Signing of Paris accord vital to tame warming


The world is holding its breath ahead of epochal event on April 22 at the United Nations in New York, where global leaders are expected to sign the landmark Paris accord adopted at a UN summit in December last year to limit global warming. The day, interestingly, is also World Earth Day. The event will be closely watched by global firms responsible for tens of trillions of dollars in investments. They have urged the world’s leading economies to sign the pact.
Seven organisations that represent over 400 investment funds sent a letter to the leaders of G20 nations calling on them “to sign the Paris Agreement”. This puts huge responsibility on major players to lead the world in curbing global warming.
“The early entry into force of the Agreement will send an important signal to investors that governments are translating into concrete action the momentous political will represented by the adoption of the Paris Agreement,” the investors’ letter says. Even though 195 nations sealed the world’s first global climate deal in December, the agreement should be signed and ratified before it can take effect. It calls for capping global warming under two degrees Celsius (3.6 degrees Fahrenheit) above pre-industrial levels.
Poor countries and island states at high risk of climate change effects such as sea-level rise and drought had earnestly called for cap at 2 degree Celsius amid doubts of scientists that on current greenhouse-gas emission rates, the world is heading for a 4 C warmer world.
To prove the scientists’ scepticism, last month was hottest March in modern times — a sign that indicates the pace of global warming is accelerating.
To arrest global warming, there must be a balance between emissions from human activities such as energy production and farming, and the amount that can be
captured by carbon-absorbing “sinks” such as forests or carbon storage technology.
It is incumbent on the developed countries, which have polluted for longer, and have the technology, to take the lead with absolute emissions cuts. The rich countries are also required to provide support for developing nations’ shift to renewable energy. If they provide funding to help developing countries make the costly shift to green energy and shore up defences against climate change impacts, the battle against global warming could be won.
In 2009, the rich countries pledged $100 billion (88 billion euros) a year to help the developing countries shift to green energy. The amount must be updated by 2025. Indeed challenges still loom large. Even if every oil, gas or coal-burning engine in the world were switched off tomorrow, lingering molecules of carbon pollution in the atmosphere would continue pushing temperatures up.

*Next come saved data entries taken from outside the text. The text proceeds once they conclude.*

Relaxed surfaces of NiS (P213)

Miller indices refer to the conventional cell with roughly a = 9.6 Å. A slab's termination, or an adsorbate's site, needn't be the most stable one. Unless it was free, the lattice is the bulk crystal's, which may come from another functional.

A (110) slab (64 Ni and 64 S atoms), relaxed in PBEsol with the first 48 atoms held:
128
Lattice="9.7502 0 0 0 13.7888 0 0 0 27.993" pbc="T T F"
S 2.536 0.01 12.347
Ni 4.864 0.015 12.273
Ni 1.22 1.731 12.298
Ni 8.493 1.808 12.316
S 2.442 3.441 12.273
Ni 8.441 5.123 12.279
Ni 1.225 5.162 12.273
S 2.535 6.915 12.266
Ni 4.886 6.894 12.288
S 7.214 6.969 12.283
Ni 1.207 8.635 12.258
S 7.472 10.116 12.273
S 2.433 10.342 12.279
Ni 8.502 11.974 12.309
Ni 1.242 12.073 12.282
S 7.215 13.782 12.293
S 7.153 3.447 12.499
S 4.921 1.696 13.884
S 4.935 5.208 13.894
Ni 6.132 10.299 13.912
S 4.865 12.12 13.914
Ni 3.669 3.462 13.98
Ni 8.53 6.919 14.004
S 4.829 8.506 13.969
S 9.704 8.73 14.024
Ni 3.655 10.317 13.989
Ni 8.544 13.774 14.013
S 0.046 1.751 14.109
S 9.741 5.116 14.079
Ni 1.257 6.937 14.081
S 0.06 12.028 14.099
S 2.278 0 15.494
S 7.412 3.437 15.646
S 7.317 0.006 15.72
Ni 3.618 1.639 15.677
Ni 6.095 1.716 15.695
Ni 9.739 3.432 15.72
S 2.34 3.454 15.7
Ni 6.117 5.163 15.711
Ni 3.627 5.262 15.684
S 7.308 6.894 15.714
S 2.597 7.12 15.72
Ni 6.082 8.601 15.735
Ni 0.011 10.342 15.705
S 2.339 10.267 15.71
S 7.41 10.321 15.727
Ni 3.566 12.113 15.714
Ni 6.1 12.074 15.72
S 5.274 1.373 7.031
S 4.641 8.395 7.126
S 4.725 12.208 7.102
Ni 6.298 3.207 7.209
S 4.492 4.252 7.254
Ni 4.294 10.314 7.851
Ni 3.685 2.242 8.209
S 2.072 6.801 8.388
S 7.449 13.554 8.549
S 2.504 0.394 8.58
S 7.239 6.861 8.613
Ni 6.057 8.621 8.742
Ni 6.113 11.914 8.749
Ni 6.053 5.109 8.759
S 2.202 10.344 8.792
S 7.536 3.43 8.912
S 2.068 3.538 8.862
Ni 3.417 5.255 8.892
Ni 3.369 8.367 8.899
S 7.55 10.258 8.87
Ni 3.474 12.334 8.864
Ni 6.32 1.498 8.954
Ni 9.71 3.446 9.331
Ni 9.713 10.312 9.339
Ni 1.465 0.025 10.418
Ni 1.367 6.899 10.384
Ni 8.326 6.877 10.437
Ni 8.369 13.783 10.437
S 0.001 1.684 10.507
Ni 3.592 3.361 10.487
S 9.698 5.205 10.496
S 9.698 8.562 10.514
Ni 3.632 10.344 10.487
S 0.023 12.099 10.488
S 4.87 1.61 10.586
Ni 6.107 3.389 10.635
S 4.853 5.213 10.556
S 4.844 8.504 10.601
Ni 6.14 10.299 10.61
S 4.88 12.135 10.589
Ni 1.232 0.058 17.358
S 9.745 1.837 17.407
S 0.005 5.101 17.404
Ni 1.265 6.937 17.383
S 9.719 8.732 17.392
S 9.728 12.023 17.437
Ni 8.467 0.086 17.506
S 4.877 1.763 17.486
S 4.898 5.137 17.505
Ni 8.507 6.892 17.506
S 4.823 8.674 17.479
S 4.823 12.031 17.497
Ni 6.34 3.422 17.575
Ni 3.494 3.453 17.556
Ni 6.242 10.337 17.609
Ni 3.451 10.359 17.556
Ni 4.835 0.002 18.662
Ni 4.838 6.924 18.654
Ni 1.445 1.949 19.039
S 2.66 0.017 19.081
Ni 8.349 4.902 19.129
S 2.675 6.978 19.123
Ni 8.244 8.869 19.094
Ni 8.292 11.981 19.101
S 6.943 13.698 19.131
Ni 1.238 5.322 19.244
S 7.077 6.892 19.201
Ni 1.178 12.127 19.234
Ni 1.182 8.615 19.251
S 7.379 3.053 19.413
S 2.574 3.682 19.444
S 2.363 10.375 19.38
S 6.947 10.435 19.605
Ni 8.56 1.205 19.784
Ni 9.169 6.922 20.142
S 9.367 12.984 20.739
Ni 1.423 0.241 20.784
S 9.6 5.028 20.891
S 9.517 8.842 20.867
S 0.399 2.074 20.962

A (100) slab (64 Ni and 64 S atoms), relaxed in PBEsol with the first 64 atoms held:
128
Lattice="9.7502 0 0 0 9.7502 0 0 0 32.3334" pbc="T T F"
Ni 4.864 0.011 11.914
S 7.215 0.01 11.944
S 4.921 2.339 11.865
S 7.412 4.815 11.879
S 2.34 4.865 11.906
Ni 9.739 4.864 11.935
S 0.019 7.215 11.934
S 4.894 7.41 11.915
S 2.536 0.06 11.97
S 0.046 2.536 11.984
Ni 6.095 3.634 13.131
Ni 3.65 6.1 13.15
Ni 1.242 8.544 13.145
Ni 8.544 1.22 13.166
Ni 3.618 3.566 13.173
Ni 6.184 6.123 13.182
Ni 8.502 8.493 13.234
S 2.278 2.278 14.203
S 9.691 4.921 14.263
S 4.865 9.731 14.265
S 7.317 2.442 14.358
S 2.433 7.317 14.366
S 0.06 0.046 14.461
S 4.885 4.856 14.459
S 7.472 7.153 14.522
Ni 3.566 1.248 15.543
Ni 1.248 3.618 15.491
Ni 6.1 1.225 15.575
Ni 8.509 3.669 15.58
Ni 1.207 6.095 15.558
Ni 6.132 8.441 15.552
Ni 3.655 8.509 15.593
S 9.704 7.412 16.74
S 9.731 2.34 16.79
S 4.856 2.535 16.809
S 2.535 4.885 16.781
Ni 4.886 4.886 16.811
S 7.214 4.935 16.754
Ni 0.011 9.739 16.789
S 2.339 9.691 16.846
S 7.41 9.741 16.819
S 4.829 7.214 16.859
Ni 3.634 1.207 18.02
Ni 1.225 3.65 18.025
Ni 8.53 6.117 18.006
Ni 1.257 6.184 18.048
Ni 6.082 8.53 18.041
Ni 6.123 1.257 18.109
Ni 8.441 3.627 18.057
S 0.01 0.019 19.14
S 4.935 4.829 19.138
S 2.597 7.472 19.078
S 2.442 2.433 19.242
S 7.308 7.308 19.233
S 9.741 4.894 19.335
S 4.815 9.704 19.336
S 7.153 2.597 19.397
Ni 8.493 1.309 20.427
Ni 3.669 3.655 20.433
Ni 3.627 6.132 20.366
Ni 1.309 8.502 20.418
Ni 8.525 8.525 20.45
Ni 1.22 1.242 20.468
Ni 6.117 6.082 20.455
S 1.889 0.645 6.777
S 0.38 2.091 6.877
S 0.045 7.554 7.002
S 7.439 0.011 7.052
S 4.844 2.675 7.06
S 2.661 4.9 7.091
S 7.091 4.853 7.105
S 4.712 7.047 7.296
Ni 9.6 9.691 7.411
Ni 4.895 4.878 7.524
Ni 3.582 1.245 8.063
Ni 1.17 3.705 8.119
Ni 8.575 6.139 8.059
Ni 6.012 8.52 8.083
Ni 6.012 1.203 8.155
Ni 1.263 6.173 8.164
Ni 8.406 3.744 8.326
S 2.409 2.466 9.348
S 7.297 7.332 9.294
S 2.633 7.405 9.259
S 7.221 2.425 9.413
S 4.702 9.677 9.377
S 9.746 4.924 9.503
S 0.002 9.732 9.536
S 4.997 4.772 9.649
Ni 1.277 1.285 10.696
Ni 8.488 1.307 10.697
Ni 3.579 3.57 10.707
Ni 3.623 6.141 10.667
Ni 6.218 6.186 10.72
Ni 8.447 8.446 10.7
Ni 1.361 8.454 10.661
Ni 4.923 0.015 21.468
S 7.34 4.694 21.54
S 0.035 2.572 21.647
S 2.374 4.897 21.647
Ni 9.626 4.859 21.584
S 7.191 0.068 21.723
S 9.745 7.241 21.67
S 2.529 0.059 21.8
S 4.87 2.324 21.766
S 4.923 7.399 21.785
Ni 8.276 1.575 22.916
Ni 6.331 6.058 22.934
Ni 3.713 3.673 22.961
Ni 1.19 8.597 22.995
Ni 8.453 8.619 22.997
Ni 6.325 3.462 23.053
Ni 3.692 6.121 23.069
Ni 3.594 8.531 23.328
Ni 3.628 1.232 23.371
Ni 6.031 0.983 23.548
Ni 5.988 8.356 23.61
Ni 0.574 2.461 23.769
Ni 1.709 4.776 23.819
Ni 9.722 6.6 23.799
S 9.356 4.512 23.925
S 0.047 0.366 24.071
S 5.094 4.829 24.197
S 2.122 7.047 24.294
S 7.613 7.132 24.353
S 2.517 2.732 24.534
S 7.236 2.332 24.625
S 4.683 9.669 24.832

A (111) slab (64 Ni and 64 S atoms), relaxed in PBEsol with the first 49 atoms held:
128
Lattice="13.7888 0 0 6.8944 11.9415 0 0 0 25.2385" pbc="T T F"
Ni 6.91 1.99 10.535
Ni 5.163 4.962 10.535
Ni 8.61 4.989 10.535
S 0 0 11.211
S 6.888 0.003 11.221
S 3.457 0.124 11.214
S 11.953 2.932 11.214
S 3.453 5.974 11.221
S 10.342 5.964 11.221
S 5.273 8.886 11.214
S 10.362 0.075 11.28
S 1.779 2.93 11.28
S 5.143 2.958 11.336
S 8.656 2.975 11.336
S 6.885 6.008 11.336
S 13.769 6.054 11.269
S 8.542 8.936 11.28
S 12.147 8.932 11.269
S 15.45 8.897 11.269
Ni 13.746 3.963 12.013
Ni 17.273 9.923 12.013
Ni 10.348 9.997 12.013
Ni 3.462 1.981 12.619
Ni 10.342 2.008 12.619
Ni 6.879 7.952 12.619
Ni 13.789 7.961 12.644
Ni 0 0 13.319
Ni 10.366 5.974 13.322
Ni 17.221 5.99 13.322
Ni 13.779 11.918 13.322
S 6.894 3.98 13.756
S 1.799 1.046 13.993
S 5.069 0.968 13.968
S 8.68 1.023 13.96
S 11.983 1.035 13.993
S 3.44 3.913 13.96
S 10.416 3.905 13.968
S 12.177 6.945 13.984
S 8.563 7.006 13.96
S 5.199 7.068 13.968
S 15.475 7.074 13.984
S 6.901 9.86 13.993
S 13.714 9.865 13.984
S 13.563 4.111 14.125
S 17.236 9.69 14.125
S 10.567 10.082 14.125
Ni 6.858 2.067 14.679
Ni 8.57 4.906 14.679
Ni 5.255 4.969 14.679
Ni 13.785 0.022 7.66
Ni 10.335 6.019 7.669
S 13.773 7.964 7.686
Ni 6.866 3.961 8.22
S 14.096 1.941 8.295
S 8.679 4.995 8.347
S 15.538 5.004 8.334
S 12.113 5.197 8.258
S 17.017 7.821 8.285
S 10.358 8.002 8.307
S 8.437 10.771 8.272
S 12.327 10.838 8.285
S 15.518 10.898 8.336
S 18.88 11.218 8.292
S 6.861 1.869 8.37
S 5.07 5.04 8.366
Ni 13.703 3.933 8.735
Ni 17.371 9.843 8.697
Ni 10.385 10.158 8.696
S 10.755 2.302 8.84
S 6.456 8.151 8.777
S 3.52 1.428 8.885
Ni 13.821 6.35 9.044
Ni 15.193 8.769 9.024
Ni 10.238 0.305 9.077
Ni 8.765 2.84 9.129
Ni 2.091 2.911 9.09
Ni 4.961 2.901 9.14
Ni 6.868 6.15 9.144
Ni 8.407 8.777 9.101
Ni 12.395 8.792 9.05
Ni 12.076 4.958 10.447
Ni 17.248 7.96 10.434
Ni 12.063 10.957 10.437
Ni 13.764 2.017 10.484
Ni 15.487 4.977 10.513
Ni 10.351 7.995 10.515
Ni 15.525 10.927 10.52
Ni 18.949 10.916 10.484
Ni 8.653 10.954 10.474
Ni 15.555 10.885 14.645
Ni 13.774 2.056 14.728
Ni 15.443 4.989 14.669
Ni 10.384 8.02 14.676
Ni 8.675 10.921 14.727
Ni 18.884 10.889 14.702
Ni 8.804 1.092 16.148
Ni 12.001 0.96 16.193
Ni 1.826 1.08 16.191
Ni 5.108 1.057 16.171
Ni 3.49 3.811 16.17
Ni 10.296 3.875 16.161
Ni 12.084 6.847 16.161
Ni 5.349 7.015 16.156
Ni 8.406 6.996 16.164
Ni 15.525 7.112 16.17
Ni 13.861 9.825 16.171
Ni 6.872 9.906 16.196
Ni 13.704 4.006 16.306
Ni 10.383 10.011 16.305
S 15.661 10.917 16.822
S 13.788 1.946 16.95
S 6.935 2.085 16.85
S 5.288 4.917 16.852
S 8.46 4.89 16.85
S 15.529 4.995 16.872
S 10.286 7.948 16.88
S 18.871 10.875 16.859
S 13.735 7.886 16.971
S 17.354 7.997 16.951
S 12.136 10.938 17.019
S 8.582 10.995 16.958
S 10.43 2.01 17.131
S 3.476 1.946 17.185
S 11.984 4.883 17.177
S 6.88 8.042 17.182
Ni 7.013 0.032 17.355
Ni 3.526 5.946 17.4
Ni 10.191 5.941 17.471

Sadly, a technology for sucking CO2 out of the air is well beyond our reach. Worse still, the global economy simply cannot be weaned off fossil fuels quickly enough.
Yet, there is a silver lining. Energy-related carbon emissions stalled for the second year in a row, while renewable energy capacity grew a record 8.3
percent, according to the International Renewable Energy Agency (IRENA).
Further, Peabody Energy, the largest US coal miner, filed for bankruptcy last week in the latest defeat for a sector battered by competition from cheap natural gas and a push for cleaner energy. Besides, number one carbon polluter China reported two consecutive years of falling coal consumption and invested a record $111 billion in clean energy in 2015.
To tighten the grip, companies, investors, universities, governments, insurers and banks have been withdrawing investments in fossil-fuel projects.
Other measures such as imposing tax on carbon emissions, pulling out of fossil fuel investments, imposing emissions standards for industry, subsidising renewable energy and protecting CO2-absorbing forests could advance the cause.
The signing of Paris Agreement on Friday will speed up action, rally efforts, and create more awareness to stop an environmental catastrophe.